According to the excerpt on receivables and essential capital goods, what are all the things that the petitions for "canceling bank freezes" said needed to be maintained?

## Excerpt provided
==*==

This legal provision deals with debt claims that are not subject to judicial organization, including those with a fiduciary guarantee. The final part of the article states that, during the 180 days of the stay period (article 6 of the LRF), capital goods essential to the debtor’s activity may not be removed.

The question of the essentiality of the goods in specific cases inevitably gave way to a discussion regarding the possibility of classifying receivables as capital goods, the possession of which should be assigned to debtor during the stay period by virtue of said provision.

Although the STJ has previously stated that receivables cannot be considered essential assets, the discussion was further elaborated in the special appeal in question (1.758.746/GO). The concept of essential capital goods was analyzed, and whether or not receivables could be included within it, given that this prohibition appears in the final part of article 49, paragraph 3, of the LRF, which served as a basis for companies in judicial reorganization to petition to the Judiciary to suspend bank freezes.

In summary, the appellants' petitions for “canceling bank freezes" lodged in judicial reorganizations were based on the need to maintain the source of production, the employment of workers, and the interests of creditors, which, in theory, would require the financial resources to be given as collateral via a fiduciary assignment to remain with the company under judicial reorganization to give it strength to overcome the crisis.

These arguments have always been strongly questioned, considering that receivables are not even within the assets of the company undergoing reorganization and, in the case of debt default, financial institutions, which already act as the fiduciary owner of the receivables, are entitled to immediate transfer of possession and ownership of the assigned receivables. The subject, therefore, has always generated controversy among scholars and judges.

==*==

## Input data
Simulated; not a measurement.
{"formula": "Mg5Ag2Ga2", "space_group": "C2/m", "property": "plasma frequency and Fermi velocity", "method": {"name": "r²SCAN", "program": "The DFT code and BoltzTraP2 26.3.1", "known_error": "In our tests on 28 metals, its plasma frequencies missed the measured ones by 13% in the median and were mostly too high, most of all in the magnets Fe and FeSn, at 1.7 and 2.6 times the measured."}, "notes": ["BoltzTraP2 interpolated the bands from 2684 irreducible k-points. The sums over the Fermi surface are at 300 K, without spin–orbit coupling. The plasma frequency is Drude's, unscreened. All electrons are taken to have one mean free path λ, which isn't calculated. Correlations that make electrons heavier are left out."], "structure": {"cell": {"a": 9.626, "b": 4.199, "c": 8.651, "beta": 96.29}, "sites": [["Mg", "2a", 0, 0, 0], ["Mg", "4i", 0.0714, 0, 0.6631], ["Mg", "4i", 0.3711, 0, 0.7912], ["Ag", "4i", 0.3222, 0, 0.1178], ["Ga", "4i", 0.227, 0, 0.4104]], "relaxed_in": "r²SCAN", "starting_structure": "a calculated one from the Alexandria database"}, "values": {"plasma_frequency_eV": 5.05, "rms_fermi_velocity_1e5_m_per_s": 8.39, "resistivity_times_mean_free_path_1e-16_ohm_m2": 17.3, "lowest_plasma_frequency_eV": 4.67, "highest_plasma_frequency_eV": 5.28, "resistivity_times_mean_free_path_along_best_axis_1e-16_ohm_m2": 15.4, "resistivity_times_mean_free_path_along_worst_axis_1e-16_ohm_m2": 20.0}, "ground_state": {"method": "r²SCAN", "program": "dft", "energy_above_hull_meV_per_atom": 75, "magnetic_order": "none"}, "notes_on_the_results": {"notes": ["The plasma frequency is 5.28 eV at 18° from c, 5.17 along b and 4.67 at 18° from the normal to the bc plane, with a root mean square of 5.05. On their own k-mesh, these sums have 0.27 states per eV and atom at the Fermi level.", "The resistivity times λ is 15.4 × 10⁻¹⁶ Ω m² at 19° from c, 17.2 along b and 20.0 at 19° from the normal to the bc plane, with a harmonic mean of 17.3."]}, "run_times": {"this_property": ["r²SCAN single point with band energies, 8 runs (9 atoms, 288 k-points): from 10 s (bands at 320 k-points) to 41 s (bands at 1,342 k-points) on 16 vCPUs, summing to 2.7 min.", "BoltzTraP2, band interpolation and Boltzmann transport, 4 runs (9 atoms, 5 bands): from 9 s (128 irreducible k-points) to 39 s (2,684 irreducible k-points) on 4 vCPUs (Intel Xeon), summing to 74 s.", "Together these used 48 vCPU-minutes."]}}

==*==

## Answer for this exercise
- The source of production
- The employment of workers
- The interests of creditors